By Mike Benbow / Special to The Herald
Puget Sound boaters with a shellfish licenses get a rare opportunity in May: A couple chances to fish for shrimp.
A spot shrimp season opens Saturday and again on May 15, providing licensees the opportunity to keep as many as 80 shrimp each day.
For boaters in Marine Areas 8-2 (Port Susan, Port Gardner and Everett), the window on both days is from 7 a.m. to 1 p.m. At Marine Area 9 (Edmonds, Port Townsend Bay and Admiralty Inlet), the window on both days is from 7 a.m. to 11 a.m. To check on other marine areas, visit https://wdfw.wa.gov/fishing/shellfishing-regulations/shrimp.
If you’re new to shrimping, Jerry Solie of Everett, who has fished for prawns for many years, offered some advice to help you avoid what he said are three common mistakes.
First, people don’t put enough weight on their shrimp pots to keep them from being swept away by big tides.
He generally adds sections of chain or other weights to his pots to ensure they don’t move significant distances from the areas where they were placed.
The second common mistake, Solie said, is that shrimpers, who sometimes have to go quite deep to find prawns, don’t attach enough rope to their pots. “I’ve lost a few pots,” he said. “A lot of pots get dropped into water that’s too deep.”
He said he will often fish for prawns at 250 to 350 feet, so he typically attaches 400 feet of line to his pots. Solie said he always uses a permanent marker to write the length of the rope on the floats affixed to each pot to ensure he doesn’t go too deep.
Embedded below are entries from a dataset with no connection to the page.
Q: What does r2SCAN give for ω-RhCu2Al7?
A: The compression modulus is 125 GPa.

Q: What does r2SCAN+rVV10 give for KTlSiSe3 (C2/m)?
A: The theoretical density is 4.77 g/cm^3, the decomposition energy (negative if stable) is -3 meV atom⁻¹ and the energy of cohesion is 3.54 eV per atom.

Q: What does Boltzmann equation in the hybrid HSE06+D3 give for PdTeBr2 (P-1) (temperature: 300)?
A: The orientationally averaged κ_ph at T = 300 K from the BTE with HSE06 force constants is 1.72 W/mK, the smallest principal value of the HSE06 BTE lattice thermal conductivity tensor at 300 K is 0.95 W/mK, the lattice thermal conductivity anisotropy ratio κ_max/κ_min at 300 K (BTE, HSE06) is 3.23, the mean relative phonon linewidth at 300 K (BTE, HSE06) is 1.80 % and the off-diagonal share of the lattice thermal conductivity at 300 K in an HSE06 BTE calculation is 5.00 %.

Q: What does r2SCAN+U give for NiFe2O4 (P4122) (temperature: 300)?
A: The r2SCAN+U BTE 4ph share of heat-carrying phonon scattering at T = 300 K is 3.4 % and the thermal-conductivity-weighted median phonon mean free path Λ_50 at 300 K (Boltzmann transport, r2SCAN with Hubbard U) is 226.7 nm.

Task: estimate the r2SCAN with the coupling to phonons result for Tb6In2C (Fm-3m).
Answer: electronic specific heat coefficient γ calculated with r2SCAN 34.91 mJ/(mol K²)

Q: What does r2SCAN+rVV10 give for MgZnS2 (Pna21) (temperature: 300)?
A: The κ_L along c at 300 K (r2SCAN-BTE) is 13.21 W/mK.

Q: What does r2SCAN give for MgHfO3 (R3c)?
A: The G is 98 GPa and the tensile modulus is 247 GPa.

Task: estimate the r2SCAN+rVV10 result for RbCrSnS4 (Pm).
Answer: V/N 25 Å³/atom

Q: What does r2SCAN+rVV10 give for Ac3InS6 (Cmc21)?
A: The G is 21 GPa and the tensile modulus is 57 GPa.

Q: What does HSE06 give for Ba(BF4)F (Pmn21)?
A: The calculated band-gap energy is 10.0 eV.

Task: estimate the r2SCAN result for Ag4TeSe5 (I4/m).
Answer: V/N 22 Å³/atom

Task: estimate the r2SCAN result for Al2(CN2)3 (R-3c).
Answer: max. principal κ_L (300 K, BTE, r2SCAN) 19.02 W/mK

Calculated properties

We ran DFT-LDA on the (001) facet of tetragonal CrAl2 (I4_1/amd) (slab thickness = 17.3 Å) and found that its magnetic moment per atom is 0.89 μ_B/atom.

{"compound": "TaGeSi", "space_group": "I4mm", "method": "r2SCAN meta-GGA", "volume [A^3/atom]": 15}
{"compound": "BaSrHf2O6", "space_group": "Imm2", "system": "at 20 GPa", "method": "PET-OMAD-S (machine-learned potential)", "volume [A^3/atom]": 13}
{"compound": "orthorhombic MgSiN2", "space_group": "Pna21", "system": "+2% biaxial strain in the (010) plane", "method": "RPBE", "electron band mass [m_e]": 0.35}
{"compound": "HgCl2", "system": "sheet", "method": "HSE06@PBE", "calculated min. direct gap [eV]": 3.818}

A third common mistake, Solie said, is not being able to find where you put the pot when you come back to check it. That’s less common these days with global positioning systems that return boaters to the exact spot where they placed their pots.
But boaters without a GPS system should line pot placement up with spots on shore to help them find them during periods of heavy chop in the waves.
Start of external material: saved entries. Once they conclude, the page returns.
Computed values

Calculations on the gas-phase dissociation SiF(OEt) → Si(OEt) + F with r²SCAN-D4//ωB97X-D3(BJ) (remark: not checked against measurements) yield a bond dissociation energy D_0 of 6.40 eV.
Calculations on the gas-phase dissociation GeH3(iBu) → GeH2(iBu) + H with B2GP-PLYP-D3(BJ)//ωB97X-D3(BJ) (remark: not checked against measurements) yield a bond dissociation energy D_0 of 3.51 eV.
Calculations on the unimolecular decomposition of MoH<sub>2</sub>Cl<sub>2</sub>(g) to MoHCl<sub>2</sub>(g) and H(g) with PBE0-D3(BJ)//ωB97X-D3(BJ) (remark: not checked against measurements) yield a bond dissociation energy D_0 of 2.40 eV.
Calculations on the gas-phase dissociation SbH2(SiMe3) → SbH(SiMe3) + H with ωB97M-V//ωB97X-D3(BJ) (remark: not checked against measurements) yield a bond dissociation energy D_0 of 2.77 eV.
With r²SCAN-D4//ωB97X-D3(BJ), we obtain for BCl(NH<sub>2</sub>)(g) dissociating to BCl(g) and NH<sub>2</sub>(g) (remark: not checked against measurements) a bond dissociation energy D_0 of 4.32 eV.
With PBE0-D3(BJ)//ωB97X-D3(BJ), we obtain for the gas-phase dissociation InBr3(SMe2) → InBr3 + Me2S (remark: not checked against measurements) a bond dissociation energy D_0 of 1.13 eV.
Calculations on the gas-phase dissociation AlEt2Cl → AlEt2 + Cl with B2GP-PLYP-D3(BJ)//ωB97X-D3(BJ) (remark: not checked against measurements) yield a bond dissociation energy D_0 of 5.22 eV.
With B2GP-PLYP-D3(BJ)//ωB97X-D3(BJ), we obtain for the unimolecular decomposition of HfF(OH)<sub>2</sub>(g) to Hf(OH)<sub>2</sub>(g) and F(g) (remark: not checked against measurements) a bond dissociation energy D_0 of 6.66 eV.
With ωB97M-V//ωB97X-D3(BJ), we obtain for the gas-phase dissociation AlMe2(NHtBu) → AlMe(NHtBu) + CH3 (remark: not checked against measurements) a bond dissociation energy D_0 of 3.68 eV.
Calculations on the gas-phase dissociation InMe2(iPr) → InMe2 + iPr with r²SCAN-D4//ωB97X-D3(BJ) (remark: not checked against measurements) yield a bond dissociation energy D_0 of 1.95 eV.
With PBE0-D3(BJ)//ωB97X-D3(BJ), we obtain for the unimolecular decomposition of SiOClBr(g) to SiOBr(g) and Cl(g) (remark: not checked against measurements) a bond dissociation energy D_0 of 4.19 eV.
With r²SCAN-D4//ωB97X-D3(BJ), we obtain for B(SiH<sub>3</sub>)<sub>2</sub>(g) dissociating to B(SiH<sub>3</sub>)(g) and SiH<sub>3</sub>(g) (remark: not checked against measurements; a structure keeps a stray imaginary mode) a bond dissociation energy D_0 of 3.39 eV.
With PBE0-D3(BJ)//ωB97X-D3(BJ), we obtain for the gas-phase dissociation ScCl3(OMe2) → ScCl3 + Me2O (remark: not checked against measurements) a bond dissociation energy D_0 of 1.44 eV.
With r²SCAN-D4//ωB97X-D3(BJ), we obtain for the gas-phase dissociation SiCl(OMe)2 → Si(OMe)2 + Cl (remark: not checked against measurements) a bond dissociation energy D_0 of 3.04 eV.
With CCSD(T)//ωB97X-D3(BJ), we obtain for the gas-phase dissociation InMe3(OH2) → InMe2(OH2) + CH3 (remark: not checked against measurements) a bond dissociation energy D_0 of 2.82 eV.
Calculations on the gas-phase dissociation CoCp(PH3) → CoCp + PH3 with ωB97M-V//ωB97X-D3(BJ) (remark: not checked against measurements) yield a bond dissociation energy D_0 of 1.42 eV.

Solie has an electronic pot puller that helps him haul in the ropes to examine his catch. “I used to do it by hand,” he said. “But now I’m glad I have one.”
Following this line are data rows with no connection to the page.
TaPO<sub>2</sub>N<sub>2</sub> (I4<sub>1</sub>md, no. 109) / a learned potential, Reuss's bound at 300 K, on a structure that the potential relaxed and DFT didn't / K<sub>R</sub> (300 K, MLIP): 246.5 GPa
BaSb<sub>2</sub>O<sub>6</sub> (P-31m, no. 162) / PET-MAD, Reuss's bound at 300 K, on a structure that the potential relaxed and DFT didn't / K<sub>R</sub> (300 K, MLIP): 83.9 GPa
FeRuO<sub>4</sub> (Cmmm, no. 65) / PET-OMat, Reuss's bound at 300 K (on a structure that the potential relaxed and DFT didn't) / K<sub>R</sub> (300 K, MLIP): 175 GPa
YNbO4 (I41/amd) / a learned potential, Reuss's bound at 300 K, on a structure that the potential relaxed and DFT didn't / K<sub>R</sub> (300 K, MLIP): 136.6 GPa
BaCaAu<sub>2</sub>Ge<sub>2</sub> (P-3m1, no. 164) / PET-OMat, Reuss's bound at 300 K (on a structure that the potential relaxed and DFT didn't) / K<sub>R</sub> (300 K, MLIP): 46 GPa
CuScW2O8 (P-1) / a learned potential, Reuss's bound at 300 K, on a structure that the potential relaxed and DFT didn't / K<sub>R</sub> (300 K, MLIP): 107.5 GPa
CsTaO2Cl2 (P-62m) / PET-OMAD, Reuss's bound at 300 K (on a structure that the potential relaxed and DFT didn't) / K<sub>R</sub> (300 K, MLIP): 20 GPa
PbCd<sub>4</sub>HfO<sub>8</sub> (P2/m, no. 10) / PET-OMAD, Reuss's bound at 300 K (on a structure that the potential relaxed and DFT didn't) / K<sub>R</sub> (300 K, MLIP): 124 GPa
zircon-type NbBO<sub>4</sub> / PET-MAD, Reuss's bound at 300 K (on a structure that the potential relaxed and DFT didn't) / K<sub>R</sub> (300 K, MLIP): 244 GPa
NaBaTa2O6 (Fm-3m) / a learned potential, Reuss's bound at 300 K, on a structure that the potential relaxed and DFT didn't / K<sub>R</sub> (300 K, MLIP): 202.8 GPa
LiZn<sub>2</sub>BO<sub>4</sub> (Pc, no. 7) / PET-OMAD, Reuss's bound at 300 K (on a structure that the potential relaxed and DFT didn't) / K<sub>R</sub> (300 K, MLIP): 132 GPa
calcite-type CrBO<sub>3</sub> / PET-OMat, Reuss's bound at 300 K (on a structure that the potential relaxed and DFT didn't) / K<sub>R</sub> (300 K, MLIP): 192 GPa
WSbO<sub>5</sub>F (Cc, no. 9) / PET-OMAD, Reuss's bound at 300 K (on a structure that the potential relaxed and DFT didn't) / K<sub>R</sub> (300 K, MLIP): 89 GPa
ScPtAl (Pnma) / PET-OMat, Reuss's bound at 300 K, on a structure that the potential relaxed and DFT didn't / K<sub>R</sub> (300 K, MLIP): 117.4 GPa
CsRbF<sub>2</sub> (Fd-3m, no. 227) / PET-OMAD, Reuss's bound at 300 K (on a structure that the potential relaxed and DFT didn't) / K<sub>R</sub> (300 K, MLIP): 24 GPa
BaTa<sub>2</sub>O<sub>6</sub> (Fm-3m, no. 225) / PET-OMAD, Reuss's bound at 300 K (on a structure that the potential relaxed and DFT didn't) / K<sub>R</sub> (300 K, MLIP): 199 GPa
Y<sub>3</sub>Tc<sub>5</sub>NiSi<sub>6</sub> (F222, no. 22) / PET-OMAD, Reuss's bound at 300 K (on a structure that the potential relaxed and DFT didn't) / K<sub>R</sub> (300 K, MLIP): 138 GPa
FeVMoO<sub>7</sub> (R3, no. 146) / PET-OMat, Reuss's bound at 300 K (on a structure that the potential relaxed and DFT didn't) / K<sub>R</sub> (300 K, MLIP): 19 GPa
Ba3Rh5In (P-3m1) / PET-OMAD, Reuss's bound at 300 K (on a structure that the potential relaxed and DFT didn't) / K<sub>R</sub> (300 K, MLIP): 113 GPa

r2SCAN meta-GGA gives NbCrFe (Imma) a states at the Fermi level per eV per atom of its element (Nb 4d) of 0.82, a states at the Fermi level per eV per atom of its element (Cr 3d) of 0.86 and a states at the Fermi level per eV per atom of its element (Fe 3d) of 0.72.
r2SCAN meta-GGA gives Pd$_2$MgSb (P4/mmm) a states at the Fermi level per eV per atom of its element (Pd 4d) of 0.22, a states at the Fermi level per eV per atom of its element (Sb 5s) of 0.097 and a states at the Fermi level per eV per atom of its element (Sb 5p) of 0.47.
r2SCAN meta-GGA gives scandium digermanide (I4$_1$/amd) a states at the Fermi level per eV per atom of its element (Sc 3d) of 0.56, a states at the Fermi level per eV per atom of its element (Ge 4s) of 0.031 and a states at the Fermi level per eV per atom of its element (Ge 4p) of 0.27.
r2SCAN meta-GGA predicts that Rh$_2$Y$_2$Ge (C2/c) has a states at the Fermi level per eV per atom of its element (Y 4d) of 0.71, a states at the Fermi level per eV per atom of its element (Rh 4d) of 0.44, a states at the Fermi level per eV per atom of its element (Ge 4s) of 0.033 and a states at the Fermi level per eV per atom of its element (Ge 4p) of 0.47.
r2SCAN meta-GGA gives Sc3VC3 (Cmcm) a states at the Fermi level per eV per atom of its element (Sc 3d) of 0.10, a states at the Fermi level per eV per atom of its element (V 3d) of 0.082 and a states at the Fermi level per eV per atom of its element (C 2p) of 0.056.
r2SCAN meta-GGA predicts that Co$_5$Mn$_3$ (Cmmm) has a states at the Fermi level per eV per atom of its element (Mn 3d) of 0.43 and a states at the Fermi level per eV per atom of its element (Co 3d) of 0.30.
r2SCAN meta-GGA gives RhNi$_2$Nb$_2$ (P4/mbm) a states at the Fermi level per eV per atom of its element (Nb 4d) of 0.51, a states at the Fermi level per eV per atom of its element (Ni 3d) of 0.23 and a states at the Fermi level per eV per atom of its element (Rh 4d) of 0.24.
r2SCAN meta-GGA gives Y2RhIn3 (Pmm2) a states at the Fermi level per eV per atom of its element (Y 4d) of 0.57, a states at the Fermi level per eV per atom of its element (Rh 4d) of 0.61, a states at the Fermi level per eV per atom of its element (In 5s) of 0.022 and a states at the Fermi level per eV per atom of its element (In 5p) of 0.37.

He said he typically checks his pots after about an hour to ensure they’re in a good spot. “You can make one pull and then you’re all done,” he said of the 80 shrimp limit.
If one pot is doing well, he might move the other one close by. If neither holds shrimp, he moves them both.
“If you’re not catching shrimp, you’ve gotta move,” Solie said.
He typically looks for shrimping spots off Hat or Camano islands.
In addition to his two pots, Solie usually takes along a bucket to hold his shrimp as he counts them and a cooler with ice to keep them chilled.
Solie said there are a lot of commercial baits available, but he typically keeps fish heads and entrails from his salmon catches and freezes them to use as bait for shrimp and crab.